The Mudcat Café TM
Thread #75582   Message #2042430
Posted By: JohnInKansas
03-May-07 - 01:23 PM
Thread Name: Tech: How do Americans type a pound sign?
Subject: RE: Tech: How do Americans type a pound sign?
A program?

That's a built-in feature in Microsoft Office, and works in most Office programs (but not in IE).

If you hold down Ctl while you hit the first character, the second character overprints to make a "composite." It's not a general "overstrike" thing, since lots of Ctl-x key combinations are shortcuts that will "do something" instead of setting up the combination character. Ctl-c, as an example would "copy" something, but Ctl-/ c gets ¢.

In Word, the sequence Ctl-F9 eq \o(a,b,c) F9 Ctl-Shift-F9 will print a, b, and c all in the same character space, and is a general "any overstrike" capability. Ctl-F9 inserts a "Field," the eq specifies an "equation field," \o makes it an overstrike, any number of characters, separated by commas, can be entered in the parenthesese, F9 "evaluates" the field and Ctl-Shift-F9 unlinks it to make it a "printed" object. (Note that if more than a couple of characters are overprinted, usually one of them is about all that will show legibly.)

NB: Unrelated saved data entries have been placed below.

CaYCuTe3 (P21/m), (010) surface plane, 4.2 Å slab by BLYP (remark: doubtful: it includes the strain energy of another functional's geometry) → surface energy γ 0.3 J m⁻²
Cd3HgSeTe3 (Cm), (010) surface plane, 11.3 Å slab by PET-OMAD-S (machine-learned potential) → surface energy γ 0.2 J m⁻²
B2 ScCo, (110) surface plane, 8.7 Å slab by r²SCAN+rVV10 → surface energy γ 2.0 J m⁻²
L12 ZrPt3, (111) surface plane, 6.9 Å slab by EAM (force field) → surface energy γ 1.7 J m⁻²
WIr5Al4 (P4/mmm), (101) surface, 11.4 Å film by optB88-vdW (remark: doubtful: it includes the strain energy of another functional's geometry) → surface energy γ 2.8 J m⁻²
CdAlSbSe (R3m), (11-20) surface plane, 19.5 Å slab by PET-OMAD-S (machine-learned potential) → surface energy γ 0.4 J m⁻²
SrAg2Te2 (P-3m1), (10-11) surface plane, 7.1 Å slab by PET-OMat-S (machine-learned potential) → surface energy γ 0.1 J m⁻²
Co3Ag2Cu2 (I4mm), (100) surface plane, 4.0 Å slab by HISS (remark: doubtful: it includes the strain energy of another functional's geometry) → surface energy γ 1.2 J m⁻²
Hf4NbN4 (I4/m), (001) surface, 4.5 Å film by DFT-r2SCAN → surface energy γ 1.8 J m⁻²
Sr3PdCu (P21/m), (010) surface, 8.3 Å film by DFT (LDA) (remark: doubtful: it includes the strain energy of another functional's geometry) → surface energy γ 0.9 J m⁻²
In3AlN3P (P3m1), (11-20) surface plane, 5.3 Å slab by DFT-HSE06 (remark: doubtful: it includes the strain energy of another functional's geometry) → surface energy γ 0.8 J m⁻²
MgZrCo2 (Fm-3m), (110) surface plane, 8.6 Å slab by EAM (force field) → surface energy γ 1.5 J m⁻²
TaCo4Al5 (P4/mmm), (101) surface, 11.1 Å film by r²SCAN-L (remark: doubtful: it includes the strain energy of another functional's geometry) → surface energy γ 2.8 J m⁻²
AuAlS2 (P2/c), (010) surface plane, 3.5 Å slab by DFT-HSE06 → surface energy γ 0.1 J m⁻²
Zr4C2SbS (P-6m2), (11-20) surface plane, 8.5 Å slab by DFT-HSE06 (remark: doubtful: it includes the strain energy of another functional's geometry) → surface energy γ 2.0 J m⁻²
TiVWMn (F-43m), (110) surface plane, 8.5 Å slab by DFT-r2SCAN → surface energy γ 2.8 J m⁻²
KAuTe2 (P4/mbm), (100) surface plane, 4.0 Å slab by DFT-PBEsol → surface energy γ 0.2 J m⁻²
La5PAs4 (Immm), (010) surface plane, 9.1 Å slab by DFT-r2SCAN → surface energy γ 0.6 J m⁻²
CuBiS2 (Fdd2), (100) surface plane, 7.6 Å slab by DFT-HSE06 → surface energy γ 0.1 J m⁻²
PdNi2Sn4 (C2/m), (001) surface plane, 15.2 Å slab by PET-OMat-S (machine-learned potential) → surface energy γ 0.8 J m⁻²
AuAl8 (I4/mmm), (110) surface plane, 12.0 Å slab by DFT-PBEsol → surface energy γ 1.1 J m⁻²
CoSn4 (P4/nbm), (100) surface plane, 6.2 Å slab by DFT (LDA) (remark: doubtful: it includes the strain energy of another functional's geometry) → surface energy γ 0.6 J m⁻²
Pt2Au (I4/mmm), (110) surface plane, 9.9 Å slab by r²SCAN+SOC (remark: doubtful: it includes the strain energy of another functional's geometry) → surface energy γ 1.8 J m⁻²
Sc2InS (R3m), (11-20) surface, 7.0 Å film by DFT-PBEsol → surface energy γ 1.2 J m⁻²
CsHg2GaSe4 (I222), (001) surface plane, 9.1 Å slab by DFT-r2SCAN → surface energy γ 0.1 J m⁻²
HfVAu4 (P4/mmm), (101) surface plane, 12.8 Å slab by DFT-HSE06 (remark: doubtful: it includes the strain energy of another functional's geometry) → surface energy γ 1.6 J m⁻²
Mg6La2Ge3 (P-62m), (10-10) surface, 14.2 Å film by r²SCAN+SOC (remark: doubtful: it includes the strain energy of another functional's geometry) → surface energy γ 1.0 J m⁻²
SrGaN (P4/nmm), (100) surface plane, 3.8 Å slab by WC (remark: doubtful: it includes the strain energy of another functional's geometry) → surface energy γ 0.8 J m⁻²
BaTiO3 (C2/c), (001) surface plane, 11.9 Å slab by DFT-r2SCAN → surface energy γ 0.6 J m⁻²
Ti2In2N (R-3m), (10-11) surface plane, 10.8 Å slab by r²SCAN+rVV10 (remark: doubtful: it includes the strain energy of another functional's geometry) → surface energy γ 1.9 J m⁻²
La2AuCu (Pmn21), (110) surface plane, 7.9 Å slab by DFT-PBEsol → surface energy γ 1.0 J m⁻²
Ti2InN (R3m), (11-20) surface plane, 4.6 Å slab by DFT-PBEsol → surface energy γ 2.0 J m⁻²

In recent Word versions, you can also type a Unicode HEX character number and then hit Alt-X and it will be converted to the character. This is less useful than it might be though, since the character has to be present as a glyph in the font you have set when you do it. The "characters" you get this way usually are like what you get with Office's "Insert Symbol" and if you change the font after the character is inserted it often changes to garbage (and can't be changed back). Windows default installations only include a couple of fonts with reasonably complete "European language" extended Unicode character glyphs (and I don't recall which ones they are at the moment). Several fonts have a few "random extra characters" that may work, but there's little consistency between common fonts.